The SARB’s view is that financial-system vulnerability will continue to rise until the country’s crypto-asset framework is strengthened.

This is a strong signal that South Africa is preparing more detailed rules around licensing, issuance, custody, reserve backing and AML/CTF compliance. Given the size of the domestic crypto market and the already-established crypto asset service provider licensing category, further regulatory tightening appears likely.

Super Group’s ZAR Supercoin

The launch of the ZAR Supercoin by Super Group, the parent company for global online sports betting and gaming businesses Betway and Spin, illustrates how regulatory clarity is already shaping market behaviour. 

The coin is backed by cash reserves held with ABSA Group, independently attested monthly, and issued on the Solana blockchain using Fireblocks’ tokenisation infrastructure.

Warren Ross, managing director of Super Money SA, told Vixio that, “South Africa is probably the most forward-thinking and has the most clarity from a regulatory perspective since there are crypto asset service provider licences that are available, which governs the custody and issuance of the stablecoin”.

He added that, as a New York-listed firm operating only in regulated markets, Super Group would not have proceeded without a defined supervisory pathway.

Ross also noted that South Africa’s crypto adoption is among the highest in Africa, and that many users already hold blockchain-based liquidity that the stablecoin can efficiently tap, subject to strict know-your-customer (KYC) and AML controls.

The company plans to expand issuance to other African markets as regulatory conditions permit, ultimately aiming to build a suite of local-currency stablecoins.

Its rationale is that although dollar-denominated tokens will remain in demand, day-to-day economic activity requires dependable local-currency settlement.

Shared regulatory themes

As these prominent African jurisdictions develop their regulatory frameworks for digital assets, common trends are visible.

Regulators are converging on activity-based, technology-neutral frameworks, drawing on international models but tailoring them to local priorities.
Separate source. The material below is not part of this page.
With r2SCAN meta-GGA, we obtain for In2Pt7MgP2 (space group No. 139) an electric field gradient Vzz at Mg of 0.11 ×10²¹ V/m², an asymmetry parameter η of the Mg EFG tensor of 0.00, an absolute value of the nuclear quadrupole coupling constant of magnesium of 0.537 MHz, a highest nuclear quadrupole resonance frequency of magnesium of 0.161 MHz, an electric field gradient Vzz at In of 3.24 ×10²¹ V/m² and an asymmetry parameter η of the In EFG tensor of 0.00.
With r2SCAN+U, we obtain for VAcAsO6 (space group No. 149) an electric field gradient Vzz at Ac of -22.0 ×10²¹ V/m², an asymmetry parameter η of the Ac EFG tensor of 0.00, an electric field gradient Vzz at V of -9.95 ×10²¹ V/m², an asymmetry parameter η of the V EFG tensor of 0.04, an absolute value of the nuclear quadrupole coupling constant of vanadium of 12.5 MHz and a highest nuclear quadrupole resonance frequency of vanadium of 2.68 MHz.
With r2SCAN meta-GGA, we obtain for Au3Sr2Ge (space group No. 25) an electric field gradient Vzz at Ge of 9.75 ×10²¹ V/m², an asymmetry parameter η of the Ge EFG tensor of 0.34, an absolute value of the nuclear quadrupole coupling constant of germanium of 46.2 MHz and a highest nuclear quadrupole resonance frequency of germanium of 7.63 MHz.
With r2SCAN meta-GGA, we obtain for BaMg2F7 (space group Cmmm) an electric field gradient Vzz at Ba of 12.3 ×10²¹ V/m², an asymmetry parameter η of the Ba EFG tensor of 0.43, an absolute value of the nuclear quadrupole coupling constant of barium of 70.1 MHz, a highest nuclear quadrupole resonance frequency of barium of 36.1 MHz, an electric field gradient Vzz at Mg of 1.50 ×10²¹ V/m² and an asymmetry parameter η of the Mg EFG tensor of 0.93.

This means focusing on reserve backing, redemption rights, custody oversight and AML/CTF enforcement (including Travel Rule compliance).

In addition, authorities are seeking to avoid regulatory gaps that allow offshore stablecoin issuers to dominate remittance and FX flows without oversight. This is crucial, given that the widespread use of offshore stablecoins for remittances, informal FX and merchant settlement creates concerns around monetary sovereignty, consumer protection and systemic risk. 

The frameworks under development are designed to prevent this dynamic from becoming entrenched, and to provide protections for both consumers and the established financial system.

Finally, the jurisdictions seem to have absorbed the lesson that robust regulation will attract firms, such as Super Group, that appreciate clear frameworks and are prepared to meet licensing, reserve transparency and KYC/AML standards. 

Firms with weak governance or fragile business models may struggle to retain authorisation as compliance expectations harden – a trend regulators may view as both intentional and desirable.

Implications for payments firms

Regulatory tightening in the digital asset space across Africa is likely over the next 12 to 24 months. Ghana’s VASP Bill is expected to move through parliament, Kenya will begin supervising its new categories in earnest and South Africa is preparing further clarity around stablecoin treatment.

Payments providers should treat these developments not as peripheral crypto policy but as emerging infrastructure regulation. 

The increased regulatory clarity should guide firms’ prioritisation. The promise of greater stability may make jurisdictions that deliver enforceable, transparent frameworks more attractive than those that retain ambiguous rules.

Firms that engage early, invest in compliance capabilities and align with supervisory expectations will be best placed to participate in the next phase of regulated digital-asset growth.